On the last weekend of September, Sag Harbor will be bursting with live music as the 2nd Annual Sag Harbor American Music Festival takes over for two days, September 28 – 29. The biggest thrill this second year is the kick-off concert, on Friday, September 28, at Old Whalers’ Church, featuring legendary bluesman John Hammond Jr.. A blues musician in the classic mold, Hammond performs with just a guitar and a harmonica, plus his powerful voice, giving energy and life to the most American of musical styles. Likened to a “white Robert Johnson,” Hammond (who is the son of legendary A & R man John Hammond, the man who discovered not only Billie Holiday but also Bob Dylan, Sonny Terry and Stevie Ray Vaughn) has been a national act since 1962, known for his electrifying performing style and as a committed conservator of traditional blues. His show at Old Whalers’ starts at 8 p.m., and the doors open at 7 p.m.. Tickets are $20 at SagHarborMusic.org.
Like a lot of small towns, Sag Harbor doesn’t have its own, dedicated concert hall. This is where churches come in. The Sag Harbor American Music Festival this year has recognized the wisdom of putting a roof over the performers (after last year’s rain threatened to wipe out the festivities) and has moved some events into Old Whalers’. Another church that has long recognized Sag Harbor’s need for a musical venue is the more intimate Christ Episcopal Church, on the corner of East Union and Rt. 114. For many years, this church has run the Sunday Series, a variety of concerts in their beautiful, acoustically pleasing sanctuary. Indeed, the late, great Hal McKusick considered Christ Episcopal Church his favorite place to play in Sag Harbor.

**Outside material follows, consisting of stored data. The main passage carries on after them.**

Relaxed structures: La2Co5B4

In La2Co5B4, one Co atom in 15 (site 1 of 3) was replaced by Ru or Pt. All runs used one cell of 33 atoms, in which the atoms and the lattice relaxed.

Ru substituting for Co (site 1 of 3) in La2Co5B4 (Fmmm), 1 in 15, relaxed in r2SCAN:
{"group": "Fmmm", "cell": {"a": 9.716, "b": 10.633, "c": 15.492}, "sites": [["B", "16o", 0.1725, 0.1289, 0], ["B", "32p", 0.1651, 0.1265, 0.3328], ["Co", "8d", 0.25, 0, 0.25], ["Co", "8f", 0.25, 0.25, 0.25], ["Co", "8i", 0, 0, 0.3328], ["Co", "16j", 0.25, 0.25, 0.0843], ["Co", "16n", 0.2454, 0, 0.4165], ["La", "8h", 0, 0.1449, 0.5], ["La", "16m", 0, 0.1447, 0.1669], ["Ru", "4a", 0, 0, 0]]}

Ru substituting for Co (site 1 of 3) in La2Co5B4 (Fmmm), 1 in 15, relaxed in PBEsol:
{"group": "Fmmm", "cell": {"a": 9.624, "b": 10.582, "c": 15.383}, "sites": [["B", "16o", 0.1714, 0.1295, 0], ["B", "32p", 0.1637, 0.1269, 0.3328], ["Co", "8d", 0.25, 0, 0.25], ["Co", "8f", 0.25, 0.25, 0.25], ["Co", "8i", 0, 0, 0.3328], ["Co", "16j", 0.25, 0.25, 0.0845], ["Co", "16n", 0.2458, 0, 0.4164], ["La", "8h", 0, 0.1449, 0.5], ["La", "16m", 0, 0.1447, 0.1669], ["Ru", "4a", 0, 0, 0]]}

Ru substituting for Co (site 1 of 3) in La2Co5B4 (Fmmm), 1 in 15, relaxed in r2SCAN+rVV10:
{"group": "Fmmm", "cell": {"a": 9.681, "b": 10.61, "c": 15.453}, "sites": [["B", "16o", 0.1724, 0.129, 0], ["B", "32p", 0.1649, 0.1265, 0.3328], ["Co", "8d", 0.25, 0, 0.25], ["Co", "8f", 0.25, 0.25, 0.25], ["Co", "8i", 0, 0, 0.3328], ["Co", "16j", 0.25, 0.25, 0.0844], ["Co", "16n", 0.2454, 0, 0.4165], ["La", "8h", 0, 0.1449, 0.5], ["La", "16m", 0, 0.1447, 0.1669], ["Ru", "4a", 0, 0, 0]]}

Ru substituting for Co (site 1 of 3) in La2Co5B4 (Fmmm), 1 in 15, relaxed in HSE06:
{"group": "Fmmm", "cell": {"a": 9.599, "b": 10.593, "c": 15.512}, "sites": [["B", "16o", 0.1747, 0.1273, 0], ["B", "32p", 0.1672, 0.1256, 0.3328], ["Co", "8d", 0.25, 0, 0.25], ["Co", "8f", 0.25, 0.25, 0.25], ["Co", "8i", 0, 0, 0.3324], ["Co", "16j", 0.25, 0.25, 0.0842], ["Co", "16n", 0.2441, 0, 0.4166], ["La", "8h", 0, 0.1461, 0.5], ["La", "16m", 0, 0.145, 0.1669], ["Ru", "4a", 0, 0, 0]]}

Pt substituting for Co (site 1 of 3) in La2Co5B4 (Fmmm), 1 in 15, relaxed in r2SCAN:
{"group": "Fmmm", "cell": {"a": 9.749, "b": 10.618, "c": 15.547}, "sites": [["B", "16o", 0.1765, 0.1288, 0], ["B", "32p", 0.1647, 0.1269, 0.3325], ["Co", "8d", 0.25, 0, 0.25], ["Co", "8f", 0.25, 0.25, 0.25], ["Co", "8i", 0, 0, 0.3327], ["Co", "16j", 0.25, 0.25, 0.0845], ["Co", "16n", 0.2451, 0, 0.4161], ["La", "8h", 0, 0.1461, 0.5], ["La", "16m", 0, 0.1465, 0.17], ["Pt", "4a", 0, 0, 0]]}

Pt substituting for Co (site 1 of 3) in La2Co5B4 (Fmmm), 1 in 15, relaxed in PBEsol:
{"group": "Fmmm", "cell": {"a": 9.65, "b": 10.578, "c": 15.447}, "sites": [["B", "16o", 0.1759, 0.1292, 0], ["B", "32p", 0.1634, 0.1273, 0.3325], ["Co", "8d", 0.25, 0, 0.25], ["Co", "8f", 0.25, 0.25, 0.25], ["Co", "8i", 0, 0, 0.3328], ["Co", "16j", 0.25, 0.25, 0.0848], ["Co", "16n", 0.2456, 0, 0.4159], ["La", "8h", 0, 0.1461, 0.5], ["La", "16m", 0, 0.1461, 0.1699], ["Pt", "4a", 0, 0, 0]]}

Pt substituting for Co (site 1 of 3) in La2Co5B4 (Fmmm), 1 in 15, relaxed in r2SCAN+rVV10:
{"group": "Fmmm", "cell": {"a": 9.711, "b": 10.601, "c": 15.512}, "sites": [["B", "16o", 0.1764, 0.129, 0], ["B", "32p", 0.1645, 0.127, 0.3325], ["Co", "8d", 0.25, 0, 0.25], ["Co", "8f", 0.25, 0.25, 0.25], ["Co", "8i", 0, 0, 0.3328], ["Co", "16j", 0.25, 0.25, 0.0846], ["Co", "16n", 0.2453, 0, 0.4161], ["La", "8h", 0, 0.146, 0.5], ["La", "16m", 0, 0.1462, 0.1699], ["Pt", "4a", 0, 0, 0]]}

Pt substituting for Co (site 1 of 3) in La2Co5B4 (Fmmm), 1 in 15, relaxed in HSE06:
{"group": "Fmmm", "cell": {"a": 9.637, "b": 10.59, "c": 15.543}, "sites": [["B", "16o", 0.1783, 0.1283, 0], ["B", "32p", 0.1661, 0.1266, 0.3324], ["Co", "8d", 0.25, 0, 0.25], ["Co", "8f", 0.25, 0.25, 0.25], ["Co", "8i", 0, 0, 0.3331], ["Co", "16j", 0.25, 0.25, 0.0843], ["Co", "16n", 0.2447, 0, 0.4161], ["La", "8h", 0, 0.1478, 0.5], ["La", "16m", 0, 0.1477, 0.1701], ["Pt", "4a", 0, 0, 0]]}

On Sunday, September 30, Christ Episcopal Church will feature the return of Edna’s Kin, a family band that plays roots music, country, country gospel and blues. Local composer and performer Dan Koontz, who is the director of music at Christ Church, formed Edna’s Kin with his father and brother, and together they have been performing locally and across the tri-state area. Their appearances at Christ Church are always a rousing, toe-tapping good time. The show starts at 2 p.m., and tickets are $20 at the door.